Among the entries below, one line contains "4.34 eV | - |" and another contains "eV (approximate) |". Transcribe those two lines and every line between them, exactly.

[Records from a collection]
——

Crystal & System & Theory & Remark & Frozen-atom removal energy (to take neutral SiHF far away with every atom frozen) [eV] \\
\hline
H/Si(100)-(2×1) (1 H per dimer atom) + HF (0.8 nm⁻²) & recoil ejection of SiHF from the surface, whole SiHF group kicked along the outward surface normal, 2 Si–Si bonds to the surface, group's Si atom 1.34 Å below the topmost atom, 1.18 nm² cell, 0 K & PBEsol on r2SCAN geometries & the same calculation in r2SCAN missed its lab check on differences between elements' cohesive energies & 4.39 \\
| Formula | Space group | Case | Functional | Remark | Result | measured |
|---|---|---|---|---|---|---|
| Cu3Co4Ni5 | Pmm2 | - | DFT-r2SCAN | - | longest distance from Co to its first shell of neighbours 2.551 Å | - |
| Bi3Rh4Ti4As | P-43m | - | SOGGA | - | volume 18.8 Å³ per atom | - |
| stannite copper cadmium germanium selenide | - | - | vdW-DF2 | - | calculated band gap 0.00 eV | band gap = 1.2 eV (tetragonal stannite, single crystal, 300 K, optical absorption) |
| indium orthoniobate | Cc | - | DFT-PBEsol | - | volume 12.2 Å³ per atom | InNbO4 (P2/c): volume = 11.96 Å³/atom (diffraction) |
| NaF5 | I41/amd | at 5 GPa | DFT-r2SCAN | - | calculated smallest direct gap 1.241 eV | - |
| Ni7Ge | P-6m2 | +3.6% biaxial strain in the (0001) plane | DFT-PBEsol | - | density of states within about 0.2 eV of the Fermi level 1.589 states/eV per atom; spin polarisation near the Fermi level -64.84 %; largest spin moment on one atom 0.630 μB; energy relative to the unstrained cell 29.63 meV/atom; mean in-plane stress, positive in tension 11.34 GPa | - |
| NiCa2O4 | I4/mmm | no spin | DFT-r2SCAN | - | lattice constant a 3.688 Å; lattice constant c 11.69 Å; density 4.237 g/cm³; mean distance to the nearest neighbour 1.987 Å | - |
| Sn3Cu6PdNi2 | Imm2 | at 20 GPa | DFT-PBEsol | - | volume 12.4 Å³ per atom | - |
| C4H12Br4FeP | F-43m | at 1 GPa | DFT (LDA) | - | calculated band gap 0.83 eV | - |
| Pd5TiSi | P4/mmm | - | LDA (VWN) | - | density of states within about 0.2 eV of the Fermi level 0.464 states/eV per atom | - |
| In4B2P3As3 | P3m1 | - | GAM | - | shear modulus (Hill average) 17.87 GPa; Young's modulus (Hill average) 48.72 GPa; elastic constant C11 72.07 GPa; elastic constant C12 61.50 GPa; elastic constant C13 30.54 GPa; elastic constant C33 154.6 GPa | - |
| PtCo2 | P-3m1 | - | DFT-PBEsol | - | longitudinal speed of sound in a polycrystal 5.394 km/s; transverse speed of sound in a polycrystal 2.921 km/s; elastic Debye temperature 420.6 K | - |
| InLa2O2 | I4/mmm | -1.6% biaxial strain in the (001) plane | DFT-r2SCAN | - | density of states within about 0.2 eV of the Fermi level 0.802 states/eV per atom; energy relative to the unstrained cell 3.877 meV/atom; mean in-plane stress, positive in tension -1.906 GPa | - |
| InLiCs2Cl6 | Fm-3m | - | r2SCANh | - | calculated band gap 4.34 eV | - |
| rhenium(VI) chloride | P-31m | -2% biaxial strain in the (0001) plane | rev-vdW-DF2 | - | volume 22.8 Å³ per atom | - |
| carbon bisulfide | P42/mnm | at 1.5 GPa | rVV10 | - | calculated band gap 2.17 eV | - |
| RuNb5 | Cmmm | +3% shear strain between [001] and [100] | DFT (LDA) | - | density of states within about 0.2 eV of the Fermi level 0.773 states/eV per atom | - |
| LiHg2AlSe4 | I-4 | - | r2SCAN+D3(BJ) | - | calculated smallest direct gap 1.451 eV | - |
| ZnSnGe2O6 | R3 | R3 order with 42% unlike pairs | DFT-r2SCAN | - | volume 14.4 Å³ per atom | - |
| ZrHf3C2S2 | P-6m2 | P-6m2 order with 15% unlike pairs | DFT-PBEsol | - | formation energy -1.47 eV per atom | - |
| FeZn3O4 | Amm2 | spins up-up-down | DFT-r2SCAN | - | net magnetic moment 0.18 μB per atom | - |
| InGaS3 | Cmc21 | -0.5% uniaxial strain along [001] | rev-vdW-DF2 | - | calculated band gap 1.55 eV | unstrained InGaS3 (P61): band gap = 2.73 eV (imaging spectroscopic ellipsometry) |
| tin(II) selenide | P63/mmc | - | WC | - | calculated band gap 0.00 eV | SnSe (Pnma): band gap = 0.9 eV (approximate) |
| MoNb2S2Se4 | P3m1 | - | DFT (LDA) | doubtful: it includes the strain energy of another functional's geometry | formation energy -0.96 eV per atom | - |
strontium dialuminate (SrAl$_{4}$O$_{7}$) (C2/c, monoclinic), +1% isotropic strain within the (001) plane | r2SCAN meta-GGA | volume per atom 13.3 Å³ per atom; vs experiment: unstrained SrAl4O7 (C2/c): volume = 13.03 Å³/atom (diffraction)
C15 CsBi$_{2}$ | MACE-MPA-0 (machine-learned potential) | ΔH$_{f}$ -0.29 eV atom⁻¹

DFT results

Within DFT (r2SCAN), amorphous S-Se-P (25 at.% Se and 15 at.% P, balance S) (remark: a learned potential made the glass) is found to have a low-frequency dielectric constant of 6.53.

——

OUTPUT BELOW =>
| InLiCs2Cl6 | Fm-3m | - | r2SCANh | - | calculated band gap 4.34 eV | - |
| rhenium(VI) chloride | P-31m | -2% biaxial strain in the (0001) plane | rev-vdW-DF2 | - | volume 22.8 Å³ per atom | - |
| carbon bisulfide | P42/mnm | at 1.5 GPa | rVV10 | - | calculated band gap 2.17 eV | - |
| RuNb5 | Cmmm | +3% shear strain between [001] and [100] | DFT (LDA) | - | density of states within about 0.2 eV of the Fermi level 0.773 states/eV per atom | - |
| LiHg2AlSe4 | I-4 | - | r2SCAN+D3(BJ) | - | calculated smallest direct gap 1.451 eV | - |
| ZnSnGe2O6 | R3 | R3 order with 42% unlike pairs | DFT-r2SCAN | - | volume 14.4 Å³ per atom | - |
| ZrHf3C2S2 | P-6m2 | P-6m2 order with 15% unlike pairs | DFT-PBEsol | - | formation energy -1.47 eV per atom | - |
| FeZn3O4 | Amm2 | spins up-up-down | DFT-r2SCAN | - | net magnetic moment 0.18 μB per atom | - |
| InGaS3 | Cmc21 | -0.5% uniaxial strain along [001] | rev-vdW-DF2 | - | calculated band gap 1.55 eV | unstrained InGaS3 (P61): band gap = 2.73 eV (imaging spectroscopic ellipsometry) |
| tin(II) selenide | P63/mmc | - | WC | - | calculated band gap 0.00 eV | SnSe (Pnma): band gap = 0.9 eV (approximate) |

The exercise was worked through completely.